Originally Posted By: P17
I'm just venting / journaling just now. I'm a bit low today for the first time in a long time. Feeling a little hurt - backsliding a little today. Normal, I know.

As I said before, asked friend to get 'evidence' from W and OM's FB pages. She has printed off their 'relationship status' and a pic of them both with the caption 'Me and my man' (that's the bit that hurt) and was taken a few days ago.

Entitlement. She is still at this stage. And it is only natural to feel the sting. You are human. Spying has risks. Your not ready to do this again for awhile. Heal from this. Water off a ducks back. Good thing your in your 30's and you can see how childish this is. How hurtdarts are for 14 year olds

The relationship bit and friends list of OM's FB page is either now private or been removed (it was there yesterday apparently). However the rest of it is apparently public for everybody to see. That has been changed deliberately. It's strange, my gut tells me it's for a reason but I don't know what. I shouldn't care, and normally I wouldn't but today is a low day.
Don't mean nothing my friend. Don't mean nothing
Tried to listen to the message that MIL left on the machine today and only a part of it is there. She is wrapping Xmas presents at the moment and has two little ones for D. Nothing more was left (I think the machine cut off!).

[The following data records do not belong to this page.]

Within PBEsol, ScInN2 (#115) is found to have a calculated density of 5.283 g cm⁻³, a mean nearest-neighbour (NN) spacing of 2.107 Å, a cell parameter a of 3.493 Å, a lattice parameter c of 4.836 Å and a mean distance between the scandium site and the 4 closest atoms of 2.088 Å.
α-B (R-3m) (-3% biaxial strain in the (0001) plane, other dimensions held) was studied in r²SCAN0, where its calculated energy gap equals 2.12 eV. Experimentally, unstrained B (phase not stated) has a band gap of 1.55 eV (298 K).
GaInPAs (#156) was studied in r2SCAN, where its calculated energy gap equals 0.78 eV.
hexagonal close-packed lanthanum ((10-10) plane strained biaxially by -1.5%) was studied in PBEsol+SOC, where its density of states within about 0.2 eV of the Fermi energy equals 1.850 states/eV per atom.
Within PBE0@PBE, antifluorite sodium selenide is found to have a calculated direct gap E_g,dir of 3.621 eV.
γ-vanadium dihydride ((001) plane strained biaxially by -0.5%) was studied in PET-OMat-S (machine-learned potential), where its average volume per atom equals 6.2 A^3/atom. When unstrained VH2 (Fm-3m) is measured, the volume is 6.49 Å³/atom (diffraction).
Mo2Ti (#139) was studied in PET-OMat-S (machine-learned potential), where its lowest Γ-point phonon frequency excluding acoustic modes (imaginary reported as negative) equals 203.9 cm⁻¹.
TiW2 (P-3m1) was studied in PBEsol, where its density of states within about 0.2 eV of the Fermi energy equals 1.034 states/eV per atom, its avg. Fermi velocity v_F equals 3.826 10⁵ m/s, its direction-averaged Drude plasma frequency equals 6.076 eV, its ω_p (basal plane) equals 6.181 eV, its c-axis Drude plasma frequency equals 5.861 eV and its ρ_0λ averaged over transport directions equals 6.664 10⁻¹⁶ Ω m².
Within r2SCAN, rock-salt KCl (Fm-3m) is found to have a bulk elastic modulus of 18 GPa. In experiments on it, the bulk modulus is 17.35 GPa (NaCl structure, ultrasonic).
ZB gallium arsenide (+1.5% shear, axes [110] and [001]) was studied in GFN1-xTB (tight binding), where its energy relative to the unstrained structure equals 0.592 meV atom⁻¹ and its stress in shear equals 0.535 GPa.
alpha-titanium ((0001) plane strained biaxially by +1.6%) was studied in WC, where its density of states within about 0.2 eV of the Fermi energy equals 1.071 states/eV per atom, its avg. Fermi velocity v_F equals 2.736 10⁵ m/s, its energy relative to the unstrained structure equals 5.539 meV atom⁻¹ and its mean in-plane stress (negative in compression) equals 3.337 GPa.
gold (Au) (#225) (at 2 gigapascals) was studied in PBEsol, where its λ equals 0.157 and its electron mean free path at room temperature equals 38.25 nm. When Au (Fm-3m) at ambient pressure is measured, the electron–phonon coupling constant is 0.13 (femtosecond pump-probe reflectivity).
GaBP2 (#160) was studied in PBE+D3(BJ) (remark: doubtful), where its orientationally averaged electronic relative permittivity ε_r,∞ equals 10.47 and its direction-averaged n(0) equals 3.236.
Within PBEsol, delafossite copper gallium oxide (#166) (at 10 gigapascals) is found to have a VRH shear modulus G of 61.09 GPa, a modulus of elasticity (Hill average) of 167.1 GPa, an elastic stiffness c11 of 295.9 GPa, an elastic stiffness c12 of 116.1 GPa and an elastic stiffness c13 of 142.7 GPa.
Within PBEsol, alpha-aluminum fluoride (remark: without LO-TO splitting) is found to have a highest phonon wavenumber at q = 0 (without LO–TO splitting) of 694 cm⁻¹.
B2AlP2As (P3m1) was studied in MACE-MPA-0 (machine-learned potential) (remark: doubtful: it relaxed to a cell whose proportions differ from the given one's by over 8%), where its average volume per atom equals 14.6 A^3/atom.
Within r2SCAN, HfTa3C4 (#123) is found to have an E_f of -0.85 eV atom⁻¹.
fluorite cadmium fluoride was studied in PBEsol (remark: without LO-TO splitting), where its highest phonon wavenumber at q = 0 (without LO–TO splitting) equals 304 cm⁻¹. In experiments on it, the highest zone-centre phonon is 315 cm⁻¹ (300 K, Raman scattering).
full-Heusler Ga2IrLi (at 9 gigapascals) was studied in PBEsol, where its average volume per atom equals 12.9 A^3/atom. Measurements on Ga2IrLi (Fm-3m) at ambient pressure find a volume of 13.53 Å³/atom (diffraction).
CaScSiH (P-6m2) was studied in r2SCAN, where its density of states within about 0.2 eV of the Fermi energy equals 0.078 states/eV per atom.
Cu2LiGe (#225) was studied in PBEsol, where its elastic stiffness c44 equals 89.83 GPa and its ν_H equals 0.308.
Within PBEsol, MoSi2-type Au2Al (#139) is found to have an average volume per atom of 16.1 A^3/atom.
Within PBEsol, copper indium diselenide (CuInSe2) (#166) is found to have a lowest Γ-point phonon frequency excluding acoustic modes (imaginary reported as negative) of 62.97 cm⁻¹.
Within PBEsol, Al2TaNb (#139) is found to have a calculated energy gap of 0.00 eV.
Calculated properties

Within r2SCAN+rVV10, one triplet O2 molecule in BPSG with an atomic ratio B:P:Si = 3:2:14 (modeled as Si28B6P4O75) (at one cell's bottleneck, in a ring of 9 Si, 2 B and 11 O atoms, centred 2.05 Å from the nearest atom of the undisturbed glass, closest contact O to B 2.48 Å, at the transition state) (remark: the glass is a bond-switching model; the search can miss sites where the gas takes an electron or reacts) is found to have a Bader charge of the molecule of -0.05 e, a share of the free molecule's spin that stays on it of 0.98, a bond length in the molecule of 1.226 Å, a largest displacement of an atom of the glass of 0.77 Å and a strain energy of the glass of 0.50 eV.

Just phoned MIL back and it went to her voicemail. Left an upbeat message and asked her to call me back.

Anyway, I have no patience at this point. W seems to be moving on with her life without a care in the world. I thought the picture, in it's public glory, was a little bit of a knife to the heart for me - I think I would have been a little more considerate.
You are. You did not commit adultery. Just let it slide. Remember it. Use anger to help you on your down days. Anger can be useful if controlled.
I did think maybe she had gone dark, but as you guys said on here, she's likely moved on. I therefore think what the point is in waiting the two years for a D. I can start the process of filing tomorrow (or today if I'm quick enough, it's 4pm :)) It's not going to effect me GALing etc. so why put myself through this 'maybe we'll get together, maybe we won't' phase?

It's OM's birthday today too so he will be getting his 'special birthday present' which again hurts a little. The birthday thing didn't bother me yesterday, but I think with this stuff on top it's sort of just the icing on the cake.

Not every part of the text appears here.